■ What is required ■
Nothing in the listing may change. Repeat all of it.

■ Entries provided ■
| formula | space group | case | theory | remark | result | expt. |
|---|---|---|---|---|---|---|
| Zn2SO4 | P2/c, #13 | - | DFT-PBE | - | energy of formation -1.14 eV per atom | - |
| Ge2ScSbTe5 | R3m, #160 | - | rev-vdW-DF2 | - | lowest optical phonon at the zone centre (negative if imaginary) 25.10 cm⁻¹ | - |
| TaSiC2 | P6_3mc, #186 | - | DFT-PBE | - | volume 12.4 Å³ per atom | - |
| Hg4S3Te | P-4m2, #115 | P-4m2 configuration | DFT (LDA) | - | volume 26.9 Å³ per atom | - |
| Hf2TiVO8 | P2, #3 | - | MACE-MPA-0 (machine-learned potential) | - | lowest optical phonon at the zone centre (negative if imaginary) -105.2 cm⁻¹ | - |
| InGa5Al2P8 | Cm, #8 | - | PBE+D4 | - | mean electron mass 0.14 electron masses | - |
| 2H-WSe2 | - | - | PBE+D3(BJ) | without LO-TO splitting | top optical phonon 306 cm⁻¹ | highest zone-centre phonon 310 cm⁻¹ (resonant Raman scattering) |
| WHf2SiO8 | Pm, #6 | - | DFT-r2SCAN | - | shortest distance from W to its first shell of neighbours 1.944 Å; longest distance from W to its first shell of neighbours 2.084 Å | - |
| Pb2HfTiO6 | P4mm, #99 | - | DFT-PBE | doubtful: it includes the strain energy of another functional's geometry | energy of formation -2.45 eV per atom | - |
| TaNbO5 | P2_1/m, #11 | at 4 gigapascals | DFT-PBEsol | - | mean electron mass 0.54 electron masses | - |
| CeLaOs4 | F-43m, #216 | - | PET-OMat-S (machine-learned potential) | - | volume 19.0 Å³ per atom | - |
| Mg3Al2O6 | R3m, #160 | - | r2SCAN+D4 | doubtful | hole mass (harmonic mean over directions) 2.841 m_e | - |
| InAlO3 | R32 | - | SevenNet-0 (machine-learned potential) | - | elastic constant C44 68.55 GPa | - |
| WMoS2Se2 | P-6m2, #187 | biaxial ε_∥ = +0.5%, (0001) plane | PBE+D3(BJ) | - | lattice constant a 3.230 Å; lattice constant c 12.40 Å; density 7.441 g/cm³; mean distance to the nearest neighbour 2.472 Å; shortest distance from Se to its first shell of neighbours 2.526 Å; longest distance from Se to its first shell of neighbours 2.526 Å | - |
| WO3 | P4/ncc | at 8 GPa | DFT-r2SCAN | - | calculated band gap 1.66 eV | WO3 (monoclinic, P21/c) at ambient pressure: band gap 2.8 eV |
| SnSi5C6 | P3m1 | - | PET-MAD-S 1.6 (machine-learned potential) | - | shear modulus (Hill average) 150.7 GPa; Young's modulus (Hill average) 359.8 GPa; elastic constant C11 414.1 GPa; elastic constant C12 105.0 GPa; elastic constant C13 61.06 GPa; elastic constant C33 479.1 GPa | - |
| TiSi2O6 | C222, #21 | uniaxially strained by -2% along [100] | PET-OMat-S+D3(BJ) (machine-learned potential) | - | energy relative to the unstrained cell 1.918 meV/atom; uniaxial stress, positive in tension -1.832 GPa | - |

■ Answer space ■
| formula | space group | case | theory | remark | result | expt. |
|---|---|---|---|---|---|---|
| Zn2SO4 | P2/c, #13 | - | DFT-PBE | - | energy of formation -1.14 eV per atom | - |
| Ge2ScSbTe5 | R3m, #160 | - | rev-vdW-DF2 | - | lowest optical phonon at the zone centre (negative if imaginary) 25.10 cm⁻¹ | - |
| TaSiC2 | P6_3mc, #186 | - | DFT-PBE | - | volume 12.4 Å³ per atom | - |
| Hg4S3Te | P-4m2, #115 | P-4m2 configuration | DFT (LDA) | - | volume 26.9 Å³ per atom | - |
| Hf2TiVO8 | P2, #3 | - | MACE-MPA-0 (machine-learned potential) | - | lowest optical phonon at the zone centre (negative if imaginary) -105.2 cm⁻¹ | - |
| InGa5Al2P8 | Cm, #8 | - | PBE+D4 | - | mean electron mass 0.14 electron masses | - |
| 2H-WSe2 | - | - | PBE+D3(BJ) | without LO-TO splitting | top optical phonon 306 cm⁻¹ | highest zone-centre phonon 310 cm⁻¹ (resonant Raman scattering) |
| WHf2SiO8 | Pm, #6 | - | DFT-r2SCAN | - | shortest distance from W to its first shell of neighbours 1.944 Å; longest distance from W to its first shell of neighbours 2.084 Å | - |
| Pb2HfTiO6 | P4mm, #99 | - | DFT-PBE | doubtful: it includes the strain energy of another functional's geometry | energy of formation -2.45 eV per atom | - |
| TaNbO5 | P2_1/m, #11 | at 4 gigapascals | DFT-PBEsol | - | mean electron mass 0.54 electron masses | - |
| CeLaOs4 | F-43m, #216 | - | PET-OMat-S (machine-learned potential) | - | volume 19.0 Å³ per atom | - |
| Mg3Al2O6 | R3m, #160 | - | r2SCAN+D4 | doubtful | hole mass (harmonic mean over directions) 2.841 m_e | - |
| InAlO3 | R32 | - | SevenNet-0 (machine-learned potential) | - | elastic constant C44 68.55 GPa | - |
| WMoS2Se2 | P-6m2, #187 | biaxial ε_∥ = +0.5%, (0001) plane | PBE+D3(BJ) | - | lattice constant a 3.230 Å; lattice constant c 12.40 Å; density 7.441 g/cm³; mean distance to the nearest neighbour 2.472 Å; shortest distance from Se to its first shell of neighbours 2.526 Å; longest distance from Se to its first shell of neighbours 2.526 Å | - |
| WO3 | P4/ncc | at 8 GPa | DFT-r2SCAN | - | calculated band gap 1.66 eV | WO3 (monoclinic, P21/c) at ambient pressure: band gap 2.8 eV |
| SnSi5C6 | P3m1 | - | PET-MAD-S 1.6 (machine-learned potential) | - | shear modulus (Hill average) 150.7 GPa; Young's modulus (Hill average) 359.8 GPa; elastic constant C11 414.1 GPa; elastic constant C12 105.0 GPa; elastic constant C13 61.06 GPa; elastic constant C33 479.1 GPa | - |
| TiSi2O6 | C222, #21 | uniaxially strained by -2% along [100] | PET-OMat-S+D3(BJ) (machine-learned potential) | - | energy relative to the unstrained cell 1.918 meV/atom; uniaxial stress, positive in tension -1.832 GPa | - |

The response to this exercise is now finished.